Despite talk of the Navy’s surface fleet losing its war-fighting edge, the head of U.S. Pacific Fleet at Pearl Harbor said a two-year training success that’s only being revealed now challenged the status quo, injecting greater uncertainty — and a higher degree of risk of failure — into sea-based exercises.
Ultimately, sailors rose to the challenge, with the tests seen as a way to help boost preparedness for the “high-end maritime fight” that is of new concern, said Adm. Scott Swift.
Swift, who wrote about the training in the March U.S. Naval Institute publication Proceedings, said his command reached to the past to prepare for the future with “Fleet Problem,” a Navy training regimen between 1923 and 1940 that sought to replicate realistic maneuvers at sea in war.
Swift, who is retiring in the spring after three years at the Pacific Fleet helm, contends the Fleet Problem series is the most significant change in sea-based operations in several years and that the approach offers a “battle lab” for intensifying war-fighting readiness.
Swift gave an example of a reinstated Fleet Problem: operating aircraft carrier strike groups in areas with a significant submarine threat.
“Our traditional approach to this challenge would be to create an anti-submarine warfare exercise, tasking submarines to act as targets within a set geographic area,” he said.
Under the Fleet Problem construct, the carrier group would be given a strike combat mission in an area that also had submarine threats.
“Managing the submarine threat is the means to the end: strike,” Swift said. How the strike group commander manages that threat is not prescribed.
Bringing it together
Previously, deployed ships were able to demonstrate essential war-fighting tactics, but “at no point in the training cycle did they get to bring it all together,” he said.
Having so few prescriptions — and so much possibility for failure — was something commanders were not used to in the new exercises.
“Some teams clearly were uncomfortable, looking for the gouge (details) on how the problem would go down,” and although the response was tenuous at first, “diligence, hard work, creativity and aggressiveness have become the order of the day,” Swift said.
Although two years and more than six iterations of Fleet Problem have passed, Swift said it is the first time the approach is being discussed in public.
“In some forums there has been open discussion about the fleet losing its war-fighting edge,” Swift said. “We see the Fleet Problem as a key element of ensuring that edge endures.”
The approach comes with the Navy seen as being overburdened with patrols around the world — and with a series of ship collisions in the Western Pacific last year in which 17 sailors were killed. Also of concern are North Korean, Chinese and Russian threats.
Ship capabilities like firing defensive SM-3 missiles require time-consuming input from defense contractors, retired Navy Capt. Kevin Eyer, who commanded three different guided missile cruisers, said at a Dec. 4 defense forum.

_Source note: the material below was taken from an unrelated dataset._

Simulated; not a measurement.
{"formula": "C8H4F3N", "space_group": "P2_1/c", "property": "point defect", "of": {"defect": "C vacancy", "site": ["C", "4e", 0.2838, 0.5937, 0.037]}, "method": {"name": "HSE06 supercell at one k-point, with the atoms held where r²SCAN+rVV10 left them after a search in PBEsol, and corrected for its size", "program": "VASP 6.6.1, with our DFT code for the band gap and the permittivities, and pydefect 0.10.1 for the correction"}, "notes": ["Charges from +2 to −2 were calculated, in a supercell of 128 atoms whose images lie 9.9 Å apart. There, at one mean-value k-point, away from Γ, VASP relaxed ten defect structures with PBEsol, and then, with r²SCAN+rVV10, the best at each charge that the defect held. A relaxation stops, often at its first step in the second functional, once it is predicted to gain under 4 meV more in the first or 8 meV in the second, and that gain is counted. One that runs out of steps may have up to 50 meV left. The size correction (after Kumagai and Oba) uses a static permittivity of 2.7 to 3.2 by axis. Of three sites it is on the one that is lowest at a charge of 0, by 0.00 and 2.31 eV in PBEsol. Its other charges were started only there, and on another site its levels may differ. Of the eight sites that C has, only three were calculated.", "Only the nearest neighbours are listed, so longer bonds may be left out.", "The remaining notes are on the crystal's structure and ground state.", "In a crystal of molecules, the gap in r²SCAN+rVV10 was typically 35 to 45% narrower than by G₀W₀ in our tests."], "caution": "Some of these results are doubtful; see the notes after them.", "structure": {"cell": {"a": 7.926, "b": 5.893, "c": 15.403, "beta": 109.05}, "sites": [["C", "4e", 0.1589, 0.2392, 0.071], ["C", "4e", 0.1654, 0.1869, 0.4162], ["C", "4e", 0.2034, 0.1166, 0.5075], ["C", "4e", 0.2115, 0.0487, 0.3549], ["C", "4e", 0.2838, 0.5937, 0.037], ["C", "4e", 0.2931, 0.6593, 0.8847], ["C", "4e", 0.3274, 0.7315, 0.9747], ["C", "4e", 0.3415, 0.6936, 0.317], ["H", "4e", 0.0982, 0.1528, 0.894], ["H", "4e", 0.1837, 0.1012, 0.2842], ["H", "4e", 0.3106, 0.6482, 0.1074], ["H", "4e", 0.3877, 0.6049, 0.4966], ["N", "4e", 0.1241, 0.1209, 0.1226], ["F", "4e", 0.1957, 0.6113, 0.2517], ["F", "4e", 0.4359, 0.6915, 0.7728], ["F", "4e", 0.4404, 0.5131, 0.3572]], "relaxed_in": "r²SCAN+rVV10", "starting_structure": "a measured one from the Crystallography Open Database"}, "values": {"host_band_gap_eV": 4.77, "stable_charges": [0], "transition_levels": []}, "ground_state": {"method": "r²SCAN+rVV10", "program": "our DFT code", "energy_above_hull_meV_per_atom": 314, "magnetic_order": "none"}, "notes_on_the_results": {"notes": ["VASP then ran HSE06 on two of the defect's structures and on the perfect cell, with the atoms held. Those are the states that were stable in r²SCAN or might become so, and the hybrid hasn't tested any other charge. The valence-band top is the perfect cell's highest level, moved by r²SCAN's step from its k-point to the true top, and the gap of 4.8 eV is HSE06's by our DFT code.", "The defect is neutral at every Fermi level, with no level found in the gap. No positive state was found to be stable in the gap (though the crossing (+1/0) lies only 0.15 eV inside the valence band). No negative state was found to be stable in the gap.", "Counting from the valence-band top, the study from r²SCAN+rVV10's energies, in the same gap, has (+1/0) at 0.17 eV. Not all of that study's levels are settled.", "At a charge of 0, one H atom nearby moves 2.0 Å, into the empty site, and then has 1 C at 1.10 Å, while one other H atom moves 1.5 Å towards the site, and 3 atoms have between them formed 1 C–H bond of 1.10 Å and 1 C–C bond of 1.51 Å.", "HSE06 often makes so wide a gap too narrow, by a few tenths of an eV or, in the widest, by over 2 eV, so levels may lie further from one edge or both than is given, and one just inside the true gap may be missed.", "The remaining notes are on the crystal's structure and ground state.", "Its volume ends 7% smaller than in the measured structure from which it began. The calculation leaves out thermal and zero-point expansion."], "on_the_method": {"known_error": "This sort of defect wasn't checked systematically, but donors' levels deeper than 0.1 eV were 0.3 eV from measured ones on average, and anion vacancies' 0.5 eV."}}, "run_times": {"this_property": ["Our DFT code, r²SCAN single point, 2 runs (64 atoms): 9 s (18 k-points) and 19 s (60 k-points) on 16 vCPUs (AMD EPYC).", "Our DFT code, r²SCAN single point with band energies, 4 runs (64 atoms): from 13 s (32 k-points, bands at 4 k-points) to 37 s (18 k-points, bands at 89 k-points) on 16 vCPUs (AMD EPYC), summing to 1.7 min.", "Our DFT code, HSE06 single point with band energies (64 atoms, 8 k-points, bands at 2 k-points): 3.9 min on 16 vCPUs (AMD EPYC).", "Our DFT code, r²SCAN DFPT Γ-point phonons, permittivity and Born charges with their ground state (64 atoms, 18 k-points, further k-points of its own for the field's response): 2.9 min on 16 vCPUs (AMD EPYC).", "pydefect, finite-size charge corrections, 10 runs: 2 to 3 s each on 4 vCPUs, summing to 25 s.", "Its runs, timed or not, include those on the perfect crystal, and the semilocal search for the defect's structures."]}}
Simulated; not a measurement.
{"series": "Ions by the loss of X from Ga(OiPr)X, in the gas", "what_changes": "the ligand X", "about": "These values are gathered from the members' own records, and the series may have further members that aren't given here. A pair of members is compared in the methods that have both. The methods disagree on it if two put it in opposite orders, each by more than any stated margin, and it's otherwise too close to tell if one is within that margin. Signs are counted likewise. A percentage is null where the mean size is within the margin. Agreement between methods doesn't show that they're right.", "quantities": [{"quantity": "the threshold at 0 K of dissociative attachment, with the electron on what is lost, in eV", "methods_and_checks": ["A threshold is the least energy that an electron has to bring for the parts at rest, with no barrier or resonance calculated, and a negative one means that the step gives out energy. Single points in PySCF, in a triple-zeta basis with diffuse functions (quadruple zeta for CCSD(T)), on ωB97X-D3(BJ) structures, with a shared spin–orbit shift and, unless the value is vertical, zero-point energy. A member may never have been made. Thresholds of attachment aren't checked against measurements."], "members": [{"member": "e⁻ + GaH(OiPr) → Ga(OiPr) + H⁻ (X = H)", "ωB97M-V": 0.22, "PBE0-D3(BJ)": 0.46, "r²SCAN-D4": 0.52, "B2GP-PLYP-D3(BJ)": 0.46, "CCSD(T)": 0.28}, {"member": "e⁻ + GaMe(OiPr) → Ga(OiPr) + CH3⁻ (X = Me)", "ωB97M-V": 0.79, "PBE0-D3(BJ)": 1.01, "r²SCAN-D4": 1.04, "B2GP-PLYP-D3(BJ)": 0.89, "CCSD(T)": 0.8}, {"member": "e⁻ + GaCl(OiPr) → Ga(OiPr) + Cl⁻ (X = Cl)", "ωB97M-V": -1.48, "PBE0-D3(BJ)": -1.27, "r²SCAN-D4": -1.18, "B2GP-PLYP-D3(BJ)": -1.37, "CCSD(T)": -1.43}, {"member": "e⁻ + Ga(OiPr)2 → Ga(OiPr) + OiPr⁻ (X = OiPr, isopropoxo)", "ωB97M-V": -0.22, "PBE0-D3(BJ)": -0.07, "r²SCAN-D4": 0.01, "B2GP-PLYP-D3(BJ)": -0.1}], "agreement": {"margin": 0.05, "all methods": {"on_each_member's_sign": {"agree": 3, "disagree": 0, "too_close_to_tell": 1}, "on_each_pair's_order": {"agree": 6, "disagree": 0}}, "PBE0-D3(BJ) against ωB97M-V": {"on_each_member's_sign": {"agree": 4, "disagree": 0}, "on_each_pair's_order": {"agree": 6, "disagree": 0}, "mean_difference": 0.205, "mean_absolute_difference_as_percent_of_the_mean_size": 30.3, "mean_absolute_difference_in_changes_between_members_as_percent_of_their_mean_size": 3.9}, "r²SCAN-D4 against ωB97M-V": {"on_each_member's_sign": {"agree": 3, "disagree": 0, "too_close_to_tell": 1}, "on_each_pair's_order": {"agree": 6, "disagree": 0}, "mean_difference": 0.27, "mean_absolute_difference_as_percent_of_the_mean_size": 39.9, "mean_absolute_difference_in_changes_between_members_as_percent_of_their_mean_size": 3.6}, "B2GP-PLYP-D3(BJ) against ωB97M-V": {"on_each_member's_sign": {"agree": 4, "disagree": 0}, "on_each_pair's_order": {"agree": 6, "disagree": 0}, "mean_difference": 0.142, "mean_absolute_difference_as_percent_of_the_mean_size": 21.0, "mean_absolute_difference_in_changes_between_members_as_percent_of_their_mean_size": 5.9}, "CCSD(T) against ωB97M-V": {"on_each_member's_sign": {"agree": 3, "disagree": 0}, "on_each_pair's_order": {"agree": 3, "disagree": 0}, "mean_difference": 0.04, "mean_absolute_difference_as_percent_of_the_mean_size": 4.8, "mean_absolute_difference_in_changes_between_members_as_percent_of_their_mean_size": 2.2}}}, {"quantity": "the threshold at 0 K of dissociative ionisation, in eV", "methods_and_checks": ["A threshold is the least energy that an electron has to bring for the parts at rest, with no barrier or resonance calculated, and a negative one means that the step gives out energy. Single points in PySCF, in a triple-zeta basis with diffuse functions (quadruple zeta for CCSD(T)), on ωB97X-D3(BJ) structures, with a shared spin–orbit shift and, unless the value is vertical, zero-point energy. A member may never have been made. The check that follows covers only the members that are marked as within it. On 16 measured thresholds of dissociative ionisation (of halomethanes, three hydrides and three carbonyls), ωB97M-V is off by a mean of 0.25 eV (2.1%), which passes the limit of 3% that was set beforehand, as do its trends."], "members": [{"member": "e⁻ + GaH(OiPr) → Ga(OiPr)⁺ + H + 2 e⁻ (X = H)", "ωB97M-V": 9.83, "PBE0-D3(BJ)": 9.69, "r²SCAN-D4": 9.81, "B2GP-PLYP-D3(BJ)": 9.84, "CCSD(T)": 9.98}, {"member": "e⁻ + GaMe(OiPr) → Ga(OiPr)⁺ + CH3 + 2 e⁻ (X = Me)", "ωB97M-V": 9.69, "PBE0-D3(BJ)": 9.58, "r²SCAN-D4": 9.52, "B2GP-PLYP-D3(BJ)": 9.71, "CCSD(T)": 9.82}, {"member": "e⁻ + GaCl(OiPr) → Ga(OiPr)⁺ + Cl + 2 e⁻ (X = Cl)", "ωB97M-V": 10.95, "PBE0-D3(BJ)": 10.9, "r²SCAN-D4": 11.01, "B2GP-PLYP-D3(BJ)": 11.0, "CCSD(T)": 11.06}, {"member": "e⁻ + Ga(OiPr)2 → Ga(OiPr)⁺ + OiPr + 2 e⁻ (X = OiPr, isopropoxo)", "ωB97M-V": 10.35, "PBE0-D3(BJ)": 10.21, "r²SCAN-D4": 10.3, "B2GP-PLYP-D3(BJ)": 10.55}], "agreement": {"margin": 0.05, "all methods": {"on_each_member's_sign": {"agree": 4, "disagree": 0}, "on_each_pair's_order": {"agree": 6, "disagree": 0}}, "PBE0-D3(BJ) against ωB97M-V": {"on_each_member's_sign": {"agree": 4, "disagree": 0}, "on_each_pair's_order": {"agree": 6, "disagree": 0}, "mean_difference": -0.11, "mean_absolute_difference_as_percent_of_the_mean_size": 1.1, "mean_absolute_difference_in_changes_between_members_as_percent_of_their_mean_size": 7.0}, "r²SCAN-D4 against ωB97M-V": {"on_each_member's_sign": {"agree": 4, "disagree": 0}, "on_each_pair's_order": {"agree": 6, "disagree": 0}, "mean_difference": -0.045, "mean_absolute_difference_as_percent_of_the_mean_size": 0.7, "mean_absolute_difference_in_changes_between_members_as_percent_of_their_mean_size": 16.7}, "B2GP-PLYP-D3(BJ) against ωB97M-V": {"on_each_member's_sign": {"agree": 4, "disagree": 0}, "on_each_pair's_order": {"agree": 6, "disagree": 0}, "mean_difference": 0.07, "mean_absolute_difference_as_percent_of_the_mean_size": 0.7, "mean_absolute_difference_in_changes_between_members_as_percent_of_their_mean_size": 14.0}, "CCSD(T) against ωB97M-V": {"on_each_member's_sign": {"agree": 3, "disagree": 0}, "on_each_pair's_order": {"agree": 3, "disagree": 0}, "mean_difference": 0.13, "mean_absolute_difference_as_percent_of_the_mean_size": 1.3, "mean_absolute_difference_in_changes_between_members_as_percent_of_their_mean_size": 3.2}}}]}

“Every time a ship gets prepared to do an SM-3 shot, quite literally, a team of rocket scientists come on board, and they groom the system,” Eyer said. He added that it’s a worthwhile question to ask, “If we took all of the (ballistic missile defense)-capable ships in the fleet out, and we lined them up and North Korea launched something, how many of them could successfully engage?”
Beyond ‘by the book’
Swift said that when he returned to the Pacific Fleet three years ago, it was clear the Navy had become very efficient at training and deploying the fleet to meet the challenges of insurgents in the Middle East.

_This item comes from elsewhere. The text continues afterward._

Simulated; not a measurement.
{"formula": "Zr5Ge3", "space_group": "P6_3/mcm", "property": "lattice thermal conductivity", "of": {"temperature_K": 300}, "method": {"name": "the phonons' Boltzmann equation with three-phonon, four-phonon and isotope scattering but none by electrons, and wave-like tunnelling between branches, on forces from r²SCAN", "program": "The DFT code, phono3py 4.13 and FourPhonon 1.3, with our own scripts for the force constants", "known_error": "In our test on six metals, against the lattice's part in published calculations that have the electrons' scattering, three came within 15% and three were about 2 to 4 times too high, and four carbides and nitrides that we checked for their high values were 4 to 9 times too high."}, "notes": ["The conductivity is a mean over directions, for the perfect lattice as it is at 0 K, whether or not that survives to this temperature.", "The force constants were fitted to the forces in 54 randomly displaced supercells, without the long-range forces of Born charges, which need a gap.", "In r²SCAN the crystal has no gap, or one of under 0.1 eV. Heat that electrons carry, which is most of a good metal's, is left out, and so is their scattering of phonons. In our test, InAs, InSb and black phosphorus, whose calculated gaps are under 0.1 eV, came within 13% of their measured conductivities. Cu, TiC and θ-TaN came within 15% of the lattice's part in published calculations that have that scattering, but W was 4 times as high. Al was about 2 to 3.5 times as high as published even without it.", "The strongest bonds set the cubic forces' share, which says little of a loosely held atom.", "The carriers' medians are weighted by the heat that each mode carries, and that of the free path needn't be the product of the other two. These medians follow whichever modes still carry the heat, so more scattering can raise them.", "Branches are counted from the lowest at each wavevector.", "The phonons' mesh has 441 wavevectors, and a listed mode's share of the heat is that of all its equivalent wavevectors together. The modes nearest Γ also stand for the longer waves that the mesh misses, so their shares, and those of the lowest frequencies, depend on the mesh.", "Tunnelling between branches is in the conductivity, and is left out of the shares of the heat and of the medians. Tunnelling isn't calculated again for any figure in grains, with one isotope or without four-phonon scattering.", "The grains' walls are taken to scatter every phonon.", "The heat capacity and the diffusivity too are the vibrations' alone.", "The supercells' electrons are smeared by 0.2 eV, which weakens any anomaly that comes from the Fermi surface.", "Wavevectors q are in the reciprocal axes of the conventional cell."], "caution": "Some of these results are doubtful; see the notes after them.", "values": {"conductivity_W_per_m_K": 12, "conductivity_by_axis_W_per_m_K": {"a": 10, "b": 10, "c": 15}, "isotopically_pure_conductivity_W_per_m_K": 13, "conductivity_in_100_nm_grains_W_per_m_K": 7.5, "lattice_thermal_diffusivity_mm2_per_s": 6.1, "isochoric_heat_capacity_MJ_per_m3_K": 1.96, "heat_carriers": {"median_free_path_nm": 46, "median_speed_km_per_s": 2.8, "median_lifetime_ps": 18, "percent_of_heat_capacity_that_carries_half_the_heat": 2.2}, "frequency_below_which_heat_is_carried_cm-1": {"50%": 80, "90%": 180}, "percent_of_heat_by_frequency_cm-1": {"0 to 25": 7, "25 to 50": 18, "50 to 75": 22, "75 to 100": 16, "100 to 125": 13, "125 to 150": 8, "150 to 175": 6, "175 to 200": 5, "200 to 225": 3, "over 225": 3}, "percent_of_heat_by_branch": {"1": 18, "2": 19, "3": 25, "4": 2, "5": 2, "6": 3, "7 to 48": 32}, "modes_that_carry_the_most_heat": [{"branch": 3, "at": "q = (1/7, 0, 0)", "equivalent_wavevectors": 6, "frequency_cm-1": 40, "speed_km_per_s": 5.7, "lifetime_ps": 57, "percent_of_heat": 5.1}, {"branch": 3, "at": "q = (1/7, 0, 1/9)", "equivalent_wavevectors": 12, "frequency_cm-1": 52, "speed_km_per_s": 5.2, "lifetime_ps": 36, "percent_of_heat": 4.6}, {"branch": 1, "at": "q = (1/7, 0, 0)", "equivalent_wavevectors": 6, "frequency_cm-1": 22, "speed_km_per_s": 3.1, "lifetime_ps": 97, "percent_of_heat": 2.6}, {"branch": 3, "at": "q = (1/7, 1/7, 1/9)", "equivalent_wavevectors": 12, "frequency_cm-1": 74, "speed_km_per_s": 4.8, "lifetime_ps": 29, "percent_of_heat": 2.6}, {"branch": 1, "at": "q = (1/7, 0, 1/9)", "equivalent_wavevectors": 12, "frequency_cm-1": 30, "speed_km_per_s": 3.2, "lifetime_ps": 49, "percent_of_heat": 2.4}, {"branch": 2, "at": "q = (1/7, 0, 0)", "equivalent_wavevectors": 6, "frequency_cm-1": 22, "speed_km_per_s": 3.3, "lifetime_ps": 75, "percent_of_heat": 2.2}, {"branch": 2, "at": "q = (1/7, 0, 1/9)", "equivalent_wavevectors": 12, "frequency_cm-1": 35, "speed_km_per_s": 3.6, "lifetime_ps": 35, "percent_of_heat": 2.1}, {"branch": 3, "at": "q = (1/7, 1/7, 0)", "equivalent_wavevectors": 6, "frequency_cm-1": 68, "speed_km_per_s": 5.2, "lifetime_ps": 31, "percent_of_heat": 1.7}], "heat_capacity_weighted_anharmonic_linewidth_percent_of_frequency": 0.3, "cubic_forces_at_classical_thermal_displacements_percent_of_harmonic": 13, "four_phonon_percent_of_heat_carrying_phonons_scattering": 5, "tunnelling_percent_of_conductivity": 2}, "structure": {"cell": {"a": 8.085, "c": 5.613}, "sites": [["Zr", "4d", "1/3", "2/3", 0], ["Zr", "6g", 0.2541, 0, 0.25], ["Ge", "6g", 0.6126, 0, 0.25]], "relaxed_in": "r²SCAN", "starting_structure": "a calculated one from the Materials Project"}, "ground_state": {"method": "r²SCAN", "program": "dft", "energy_above_hull_meV_per_atom": 0, "magnetic_order": "none"}, "notes_on_the_results": {"notes": ["Its phonons live so long that scattering by electrons, which is left out, may well dominate. So the conductivity may be several times too high, and fall too fast with temperature.", "The conductivity would be 6% higher without four-phonon scattering, and 1% lower in the relaxation-time approximation.", "Our own correction for the longest sound waves, which phono3py's mesh samples poorly, gives 10% of the conductivity.", "A separate calculation of its harmonic spectrum, by frozen waves, found no imaginary mode at its own wavevectors."]}, "run_times": {"this_property": ["Drawing of randomly displaced supercells: 1 s on 4 vCPUs (Intel Xeon).", "r²SCAN single point, 58 runs: from 23 s (48 atoms, 18 k-points) to 8.8 min (80 atoms, 36 k-points) on 16 vCPUs, summing to 1.9 h.", "phono3py and FourPhonon, phonon Boltzmann transport with three-phonon scattering and randomly sampled four-phonon processes, after a fit of force constants to given forces (16 atoms, 441 three-phonon q-points): 1.7 min on 16 vCPUs (Intel Xeon).", "Together these used 30 vCPU-hours."]}}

“But despite the best efforts of our training teams, our deploying forces were not preparing for the high-end maritime fight and, ultimately, the U.S. Navy’s core mission of sea control,” he said.
With the renewed Fleet Problem, Swift said a thorny challenge “at the heart of our culture” was that “if we presented an accurate — which is to say hard — problem, there was a high probability the forces involved were going to fail.” Failure in training events simply did not happen at the rate that will occur in war, Swift said.
“We had to convey to the operational leaders that failure during the Fleet Problem was not just tolerated, but expected,” he added.
Swift said the entire Navy fleet — and not just Pacific- based ships — needs to be thinking in terms of solving Fleet Problems.
“In some scenarios, we learned that the ‘by the book’ procedure can place a strike group at risk simply because our standard operating procedures were written without considering a high-end wartime environment,” Swift said.